Education Divide: Civic Learning and Intended Political Participation among Youth in Estonia, Latvia, and Lithuania

Beatriz Matafora, M.A., researcher
Educational Research and Schooling
University Duisburg-Essen, Germany
e-mail: Beatriz.matafora@uni-due.de

Kristīne Kampmane, M.A., researcher
Institute of Educational Research
Faculty of Pedagogy, Psychology and Arts
University of Latvia, Latvia
e-mail: kristine.kampmane@lu.lv

Anastassia Anton, student
Faculty of Education, Psychology and Sociology
Technical University of Dortmund, Germany
e-mail: anastassia.anton@tu-dortmund.de


Civic education serves as a vital tool for shaping national identity and a deeper understanding of civic duties. It assumes unparalleled importance in the contexts of the Baltic states and amidst the current geopolitical landscape, particularly the Russian war in Ukraine. The substantial Russian-speaking minority in these countries adds complexity, highlighting the need to examine their access to civic education at school.

══════════

What to work on –
1. Which minority in the Baltic states does the text on civic learning describe as substantial?
2. List every university named in the text on civic learning.

Data –
══════════

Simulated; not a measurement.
{"formula": "Ba4Ti11O26", "space_group": "P1", "property": "vacancy", "of": {"defect": "O vacancy", "site": ["O", "1a", 0.2154, 0.8061, 0.1505], "charge": 0}, "method": {"name": "r²SCAN supercell, relaxed in a fixed cell", "program": "dft", "known_error": "In 25 pure metals the vacancy's energy was 0.3 eV from the measured one on average and up to 1.1 eV off, and O's in twelve oxides 0.8 eV and up to 1.9; no alloy or metallic compound was checked, and of magnetic compounds only two oxides, whose O vacancies were 0.3 and 0.9 eV too high."}, "notes": ["It is in a supercell of 123 atoms that repeats every 11.1 Å.", "In the compound the chemical potential of O is at most its element's, and wherever it is lower, the vacancy costs less by as much.", "Only the neutral defect was calculated, though in a crystal with a gap a charged one may cost less.", "An element's sites are numbered in the order in which the structure lists them.", "The remaining notes are on the crystal's structure and ground state.", "In a wide-gap oxide of Ti, V, Nb, Ta, Mo or W, the gap in r²SCAN is typically 0 to 15% below the measured edge of absorption, by our tests."], "caution": "The crystal's structure or ground state is in some doubt; see the notes after the results.", "structure": {"cell": {"a": 7.789, "b": 7.837, "c": 9.935, "alpha": 76.2, "beta": 66.98, "gamma": 75.75}, "sites": [["Ba", "1a", 0, 0, 0], ["Ba", "1a", 0.209, 0.2, 0.4702], ["Ba", "1a", 0.4931, 0.9852, 0.9962], ["Ba", "1a", 0.7141, 0.2058, 0.4574], ["Ti", "1a", 0.1048, 0.3516, 0.1377], ["Ti", "1a", 0.1154, 0.8699, 0.3196], ["Ti", "1a", 0.236, 0.4556, 0.8053], ["Ti", "1a", 0.3656, 0.5852, 0.4659], ["Ti", "1a", 0.4566, 0.7777, 0.6848], ["Ti", "1a", 0.5772, 0.3563, 0.1315], ["Ti", "1a", 0.6135, 0.8746, 0.3278], ["Ti", "1a", 0.7197, 0.4558, 0.8031], ["Ti", "1a", 0.8381, 0.6148, 0.0128], ["Ti", "1a", 0.8631, 0.5858, 0.4669], ["Ti", "1a", 0.9629, 0.7726, 0.6771], ["O", "1a", 0.0705, 0.118, 0.2489], ["O", "1a", 0.0956, 0.5737, 0.9952], ["O", "1a", 0.0962, 0.6366, 0.4788], ["O", "1a", 0.2167, 0.2549, 0.9437], ["O", "1a", 0.2154, 0.8061, 0.1505], ["O", "1a", 0.2335, 0.7109, 0.6659], ["O", "1a", 0.3345, 0.379, 0.6189], ["O", "1a", 0.3398, 0.3243, 0.1497], ["O", "1a", 0.3536, 0.9089, 0.8194], ["O", "1a", 0.3615, 0.8374, 0.3512], ["O", "1a", 0.4626, 0.4457, 0.3235], ["O", "1a", 0.4698, 0.5142, 0.791], ["O", "1a", 0.4959, 0.9585, 0.5196], ["O", "1a", 0.6033, 0.6197, 0.4702], ["O", "1a", 0.6213, 0.1037, 0.2331], ["O", "1a", 0.6118, 0.5734, 0.9952], ["O", "1a", 0.7019, 0.2539, 0.9406], ["O", "1a", 0.7284, 0.7682, 0.1495], ["O", "1a", 0.7326, 0.7105, 0.6682], ["O", "1a", 0.8315, 0.3802, 0.1324], ["O", "1a", 0.8446, 0.3773, 0.6195], ["O", "1a", 0.8567, 0.8306, 0.3556], ["O", "1a", 0.8571, 0.8419, 0.8579], ["O", "1a", 0.9627, 0.5092, 0.8092], ["O", "1a", 0.9794, 0.4521, 0.3226], ["O", "1a", 0.9763, 0.9721, 0.5468]], "relaxed_in": "r²SCAN", "starting_structure": "a calculated one from the Materials Project"}, "values": {"formation_energy_with_its_atom_put_in_its_element_eV": 4.02, "the_same_with_no_atom_moved_eV": 5.38, "element_as": "O₂ molecules", "change_of_net_moment_muB": 2.0}, "ground_state": {"method": "r²SCAN", "program": "dft", "energy_above_hull_meV_per_atom": 23, "magnetic_order": "none"}, "notes_on_the_results": {"notes": ["Of the sites that DFT relaxed, the cheapest is O5.", "Relaxing moves the nearest atom, Ti, by 0.45 Å outwards. The only distance that shortens by 0.4 Å or more, to under 3.6 Å, is O–Ti, from 2.33 to 1.81 Å.", "The largest moment of a single atom, 0.3 μB, is on 1 Ti at 6.6 Å from the empty site. No start put an electron on a chosen atom, so other placements may be lower. The crystal's gap in r²SCAN is 3.03 eV, and the vacancy leaves 2.0 electrons in levels about 0.2 eV under the conduction band. In so small a cell, the vacancy's energy can lie 0.5 eV from a lone one's.", "A learned potential (PET-OMat) gave DFT its first guesses, and found no other low minimum by pushing the atoms around this vacancy. Also relaxed: O5 from the undistorted crystal, 0.02 eV higher (its largest move is Ti's 0.44 Å, its shortest new contact is O–Ti at 1.81 Å and its highest filled level lies about 3.0 eV above the valence band); O22 from its first guess, whose vacancy moves to a neighbouring O5 site, 0.07 eV higher; O8, 1.10 eV higher (its largest move is O's 0.31 Å and its highest filled level lies about 3.0 eV above the valence band); O20, 1.24 eV higher; O22 from the undistorted crystal, 1.61 eV higher; O10 from the undistorted crystal, 1.77 eV higher. O1 doesn't count, since on relaxing a neighbour moves into the vacancy. Further sites were relaxed only with that potential, which puts O9, O2, O24 and 16 more higher, though it can misrank them, but can't rule out O13.", "The remaining notes are on the crystal's structure and ground state.", "Learned potentials relaxed some other structures of this formula and put them higher, and DFT didn't calculate them, so one may still be lower."]}, "run_times": {"this_property": ["The learned potential PET-OMat, relaxations of a supercell with a vacancy (122 atoms, 26 defect positions): 4.8 min on 16 vCPUs (AMD EPYC).", "r²SCAN relaxation in a fixed cell, 22 runs (8 k-points): from 2.0 min (122 atoms, 7 steps) to 15 min (122 atoms, spin-polarised, 15 steps) on 16 vCPUs (Intel Xeon), summing to 1.9 h.", "r²SCAN single point, 56 runs: from 26 s (41 atoms, 24 k-points) to 7.4 min (122 atoms, 8 k-points, spin-polarised) on 16 vCPUs, summing to 2.8 h.", "Together these used 76 vCPU-hours.", "Its runs, timed or not, include those on the perfect crystal, but not any shared ones behind its element's energy."]}}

══════════

Responses –
1. The Russian-speaking minority.

2. University Duisburg-Essen, University of Latvia, and Technical University of Dortmund.